How can the "Try"ing team, the one that just scored a
touchdown, score a safety on the try?

In college football, you can take a free kick off of a tee.

A free kick is almost the same as a kickoff. The opposing team can run it back for a score and the kicking team can recover the ball after it has travelled 10 yards.

As for the 1-point defensive safety, it doesn’t crop up too much. In the NFL, you can pretty much only get it this way. On a 2-point try, team A tries to run the ball in, but fumbles on the 1. The fumbling player tries to pick it up, but the defense intentionally bats the ball back out of the end zone. This is a penalty, which if it happened during regular play, would be a 2-point safety. Since it is on an extra point, it is only a 1-point safety.

In college football, since the extra point attempts can be returned by the defense for a score, there are more ways for a safety to be recorded. The defense could intercept a pass in the field of play and then run back into the end zone and be tackled. If so, this would be a 1-point safety.

No, that just means that the kicking team can’t score with the free kick. If you placekick the ball through the goalposts, that’s not a field goal any more than if you do it on a normal kickoff (and Sebastian Janikowski, for instance, has done it a few times). Seems fair to me. That rule also doesn’t prevent the kicking team from scoring if they gain possession after the receiving team touches the ball; they just can’t do it with the kick itself.

Yet the rule I listed above calls a free kick a live ball. If it is live, why does the kicking team have to wait till it is touched by the receivers?

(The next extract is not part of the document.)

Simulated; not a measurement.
{"formula": "Li2DyNpO6", "space_group": "R-3", "property": "relaxed structure and formation energy", "method": {"name": "r²SCAN", "program": "our DFT code", "known_error": "On compounds of Pa to Cm in our tests, with or without rVV10, it missed over 50 measured formation enthalpies by 0.07 to 0.08 eV per atom and 147 volumes by 2.2% on average."}, "notes": ["A learned potential took the relaxation's first steps, and DFT finished it. No distortion of lower symmetry was looked for, except any that an order of spins or orbitals brings, so the crystal may be unstable against one.", "The values with spin–orbit coupling rest on a further run, with no atom moved. All the others leave it out. With Pa to Cm we haven't tested the coupling's effect on the formation energy against measurement, and it can differ much between functionals and between programs.", "The hull is built from a list of measured and predicted phases of these elements, in the same method. Most of those were relaxed by a learned potential and then loosely by DFT, which in a few left the potential's cell as it was.", "Our list of phases has no other structure of this formula, so none was compared.", "Dy is calculated as trivalent, with its 4f electrons held in the core, so their moment and levels are left out. Its PAW file is pslibrary's, regenerated with an added f projector that was set by agreement with VASP.", "Holding 4f in the core leaves false steps in formation energy from one lanthanide to the next. In our tests against measurement, and relative to La₂O₃, the sesquioxides in plain r²SCAN are bound too weakly by 0.4 eV for each Pr, 0.25 for Nd and 0.1 for Sm, and too strongly by up to 0.1 for Tb to Er and 0.2 for Tm. Gd's and Lu's, with 4f in the valence, are 0.15 and 0.2 too weak on that scale. The steps are smaller in alloys. The energy above the hull mostly cancels these steps. A frozen 4f shell overstates the lanthanides' contraction. In our r²SCAN tests against measured cells, insulators' volumes were typically 2% too large with Pr or Nd and 1 to 2% too small with Dy to Tm, against 0.5% too large with Y, La or Lu.", "Neptunium has no stable isotope, so this crystal is radioactive.", "In our tests on compounds of Th, Pa and U, spin–orbit coupling's change in the formation energy was up to 0.08 eV per atom more positive in VASP than in our DFT code.", "Where empty 5f levels set the gap, that in r²SCAN can be far narrower than a hybrid functional's, and we haven't tested it against measurement.", "With spin–orbit coupling a gap in r²SCAN is usually too narrow, so it needn't be nearer the real one than the gap without.", "Its values with spin–orbit coupling are our DFT code's without it, plus the changes that VASP finds in r²SCAN, since our DFT code can't add it with our PAW files that hold 4f electrons in the core."], "values": {"formation_energy_eV_per_atom": -2.88, "energy_above_hull_meV_per_atom": 65, "band_gap_eV": 1.42, "gap_is_direct": true, "least_direct_gap_eV": 1.42, "density_g_per_cm3": 6.77, "volume_Å3_per_atom": 12.49, "magnetic_order_without_4f_moments": "none", "band_gap_with_spin_orbit_eV": 1.07, "least_direct_gap_with_spin_orbit_eV": 1.1, "dimensions_of_bonding": 3, "is_polar": false, "nearest_neighbours_Å": {"Li–O": 1.97, "Np–O": 2.01, "Dy–O": 2.27}, "neighbours": {"Li": "6 O (3 at 1.97 and 3 at 2.42 Å) [LiO₆ octahedron, uneven bonds, angles 77 to 113°]", "Dy": "6 O at 2.27 Å [DyO₆ octahedron, angles 84 to 96°]", "Np": "6 O at 2.01 Å [NpO₆ octahedron]", "O": "2 Li at 1.97 and 2.42 Å, 1 Np at 2.01 Å and 1 Dy at 2.27 Å"}, "shortest_distances_of_other_pairs_Å": {"Li–Np": 3.12, "Li–Dy": 3.13, "Li–Li": 3.27, "Dy–Np": 3.99}, "lowest_mixture_of_other_formulas": [{"formula": "Li2NpO4", "space_group": "Pnma", "share_of_atoms": 0.467, "formation_energy_eV_per_atom": -2.779, "structure_is_by_analogy": true}, {"formula": "Dy6NpO12", "space_group": "R-3", "share_of_atoms": 0.317, "formation_energy_eV_per_atom": -3.818, "structure_is_from": "Alexandria"}, {"formula": "Li4NpO5", "space_group": "I4/m", "share_of_atoms": 0.167, "formation_energy_eV_per_atom": -2.626, "structure_is_from": "the Materials Project"}, {"formula": "O2", "space_group": "C2/m", "share_of_atoms": 0.05, "formation_energy_eV_per_atom": -0.028, "structure_is_from": "the Materials Project"}], "energy_above_that_mixture_meV_per_atom": 65}, "structure": {"cell": {"a": 5.308, "c": 15.355}, "sites": [["Li", "6c", 0, 0, 0.2038], ["Dy", "3a", 0, 0, 0], ["Np", "3b", 0, 0, 0.5], ["O", "18f", 0.0082, 0.3613, 0.2391]], "relaxed_in": "r²SCAN", "before_relaxation": {"source": "a calculated one from the Alexandria database", "space_group": "R-3", "cell": {"a": 5.369, "c": 15.498}, "sites": [["Li", "6c", 0, 0, 0.2023], ["Dy", "3a", 0, 0, 0], ["Np", "3b", 0, 0, 0.5], ["O", "18f", 0.0073, 0.3648, 0.239]]}}, "notes_on_the_results": {"notes": ["Through its 6 O, Li shares a face with 1 Dy, edges with 3 Li and 3 Np, and corners with 3 Dy. Through its 6 O, Dy shares faces with 2 Li, and corners with 6 Li and 6 Np. Through its 6 O, Np shares edges with 6 Li, and corners with 6 Dy.", "The formation energy is relative to bcc Li, hcp Dy (taken without spin, though weak 5d moments would lower that metal by about 20 meV per atom in r²SCAN with 4f frozen), α-Np and O₂ molecules.", "No moments survive from a start with parallel spins.", "The band gap is direct, at the zone-boundary point k = (0, 0.5, 1). Here k is in the reciprocal axes of the conventional cell.", "In VASP's r²SCAN, the gap with spin–orbit coupling is 1.09 eV, against 1.44 eV without it. Its band edges weren't searched for again with spin–orbit coupling, so its gap with that may be too wide."]}, "run_times": {"relaxation_and_ground_state": ["The learned potential PET-OMat, first guess at the structure, which DFT may not use (10 atoms): 10 s on 4 vCPUs (AMD EPYC).", "Our DFT code, r²SCAN single point, 2 runs (10 atoms): 17 s (81 k-points, spin-polarised) and 19 s (7×7×7 k-mesh) on 4 vCPUs (Intel Xeon).", "Our DFT code, r²SCAN single point (10 atoms, 81 k-points, spin-polarised): 10 s on 16 vCPUs (Intel Xeon).", "Our DFT code, r²SCAN relaxation (10 atoms, 81 k-points, 8 steps): 49 s on 4 vCPUs (Intel Xeon).", "Our DFT code, r²SCAN single point with band energies, 3 runs (10 atoms, 81 k-points): from 9 s (bands at 30 k-points) to 19 s (bands at 92 k-points) on 4 vCPUs (Intel Xeon), summing to 38 s."]}}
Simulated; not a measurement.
{"formula": "AgNb3O8", "space_group": "Ibam", "property": "point defect", "of": {"defect": "W on Nb's site", "site": ["Nb", "8j", 0.245, 0.2338, 0]}, "method": {"name": "HSE06 supercell at one k-point, with the atoms held where r²SCAN left them after a search in PBEsol, and corrected for its size", "program": "VASP 6.6.1, with our DFT code for the band gap and the permittivities, and pydefect 0.10.1 for the correction", "known_error": "Twenty donors' levels were 0.13 eV from measured ones on average, but the eight deeper than 0.1 eV were 0.3 off and the worst 1.2."}, "notes": ["Where W has a partly filled d or f shell, its levels are less sure, since its structures and spins are r²SCAN's, and a hybrid too can misplace such a shell.", "Only the nearest neighbours are listed, so longer bonds may be left out.", "In such a compound of Nb, HSE06's gap may be too wide as well as too narrow, and the levels' depths err with it.", "The remaining notes are on the crystal's structure and ground state.", "The measured crystal that matches it was made under high pressure, and may be only metastable at normal pressure.", "A real form can lie above another if it is made at high pressure or temperature. DFT can also misrank two forms, as r²SCAN puts rutile above anatase, and hcp Co above bcc.", "r²SCAN puts Cu's and Ag's filled d levels too high, so such a compound's gap is typically 0.8 to 1.5 eV too narrow, and can close."], "caution": "Some of these results are doubtful; see the notes after them.", "values": {"host_band_gap_eV": 3.04, "stable_charges": [1, 0], "transition_levels": [{"charges": "+1/0", "above_valence_band_eV": 2.51, "below_conduction_band_eV": 0.53}]}, "structure": {"cell": {"a": 7.399, "b": 10.355, "c": 7.049}, "sites": [["Ag", "4a", 0, 0, 0.25], ["Nb", "4b", 0.5, 0, 0.25], ["Nb", "8j", 0.245, 0.2338, 0], ["O", "8j", 0.0125, 0.1682, 0], ["O", "8j", 0.1094, 0.5746, 0], ["O", "16k", 0.1925, 0.3581, 0.1994]], "relaxed_in": "r²SCAN", "starting_structure": "a measured one from the Crystallography Open Database"}, "ground_state": {"method": "r²SCAN", "program": "our DFT code", "energy_above_hull_meV_per_atom": 9, "magnetic_order": "none"}, "notes_on_the_results": {"notes": ["Charges from +1 to −1 were calculated, in a supercell of 96 atoms whose images lie 10.2 Å apart. There, at one k-point, VASP relaxed nine defect structures with PBEsol, and then, with r²SCAN, the best at each charge that the defect held. A relaxation stops, often at its first step in the second functional, once it is predicted to gain under 4 meV more in the first or 8 meV in the second, and that gain is counted. One that runs out of steps may have up to 50 meV left. The size correction (after Kumagai and Oba) uses a static permittivity of 24 to 75 by axis. Of two sites it is on the one that is lowest at a charge of +1, by 0.03 eV in PBEsol. Its other charges were started only there, and on another site its levels may differ.", "VASP then ran HSE06 on four of the defect's structures and on the perfect cell, with the atoms held. Those are the states that were stable in r²SCAN or might become so, and the hybrid hasn't tested any other charge. The valence-band top is the perfect cell's highest level, moved by r²SCAN's step from its k-point to the true top, and the gap of 3.0 eV is HSE06's by our DFT code.", "As the Fermi level rises through the gap, the defect's charge goes from +1 to 0. (+1/0) lies 2.51 eV above the valence-band top and 0.53 eV below the conduction-band bottom. No negative state was found to be stable in the gap (though the crossing (0/−1) lies only 0.03 eV inside the conduction band).", "Counting from the valence-band top, the study from r²SCAN's energies, in the same gap, has (+1/0) at 2.56 eV.", "At a charge of +1, it has 5 O at 1.80 to 2.08 Å, where Nb had 5 O at 1.85 to 2.22 Å. At a charge of 0, with one unpaired electron and 60% of the atoms' spin on one W, it has 5 O at 1.88 to 2.07 Å, where Nb had 5 O at 1.85 to 2.22 Å.", "At a charge of −1, HSE06 leaves a force of 0.7 eV/Å, net of any in the perfect cell, on an atom of a localised state that misses being stable by 0.03 eV, so that state might gain up to some tenths of an eV by relaxing.", "The remaining notes are on the crystal's structure and ground state.", "The crystal lies 9 meV per atom above another structure of this formula, one built by analogy with a form of AgTa₃O₈, in space group P2_1/c."]}, "run_times": {"this_property": ["Our DFT code, r²SCAN single point (24 atoms, 45 k-points): 9 s on 4 vCPUs (Intel Xeon).", "Our DFT code, HSE06 single point with band energies (24 atoms, 45 k-points, bands at 2 k-points): 2.2 min on 16 vCPUs (Intel Xeon).", "Our DFT code, r²SCAN single point with band energies (24 atoms, 4×4×4 k-mesh, bands at 4 k-points): 19 s on 4 vCPUs (Intel Xeon).", "Our DFT code, r²SCAN DFPT Γ-point phonons, permittivity and Born charges with their ground state (24 atoms, 72 k-points, 192-point k-mesh for the field's response in a reduced basis): 39 min on 16 vCPUs (Intel Xeon).", "pydefect, finite-size charge corrections, 17 runs: 3 to 8 s each on 4 vCPUs (AMD EPYC), summing to 71 s.", "Its runs, timed or not, include those on the perfect crystal, and the semilocal search for the defect's structures."]}}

A free kick is live just like a kickoff. Once it travels 10 yards, anybody can pick it up and run with it and score. It doesn’t have to touch the receiving team if it travels 10 yards.

However, if you send your free kick through the goal posts all you get out of it is a touchback.

“Free kick” is a generic term referring to both kickoffs and kicks after safeties.

Punts and field goals fall under the umbrella of “scrimmage kicks”.

In the latter, the ball is not live beyond the line of scrimmage until the receiving team touches it.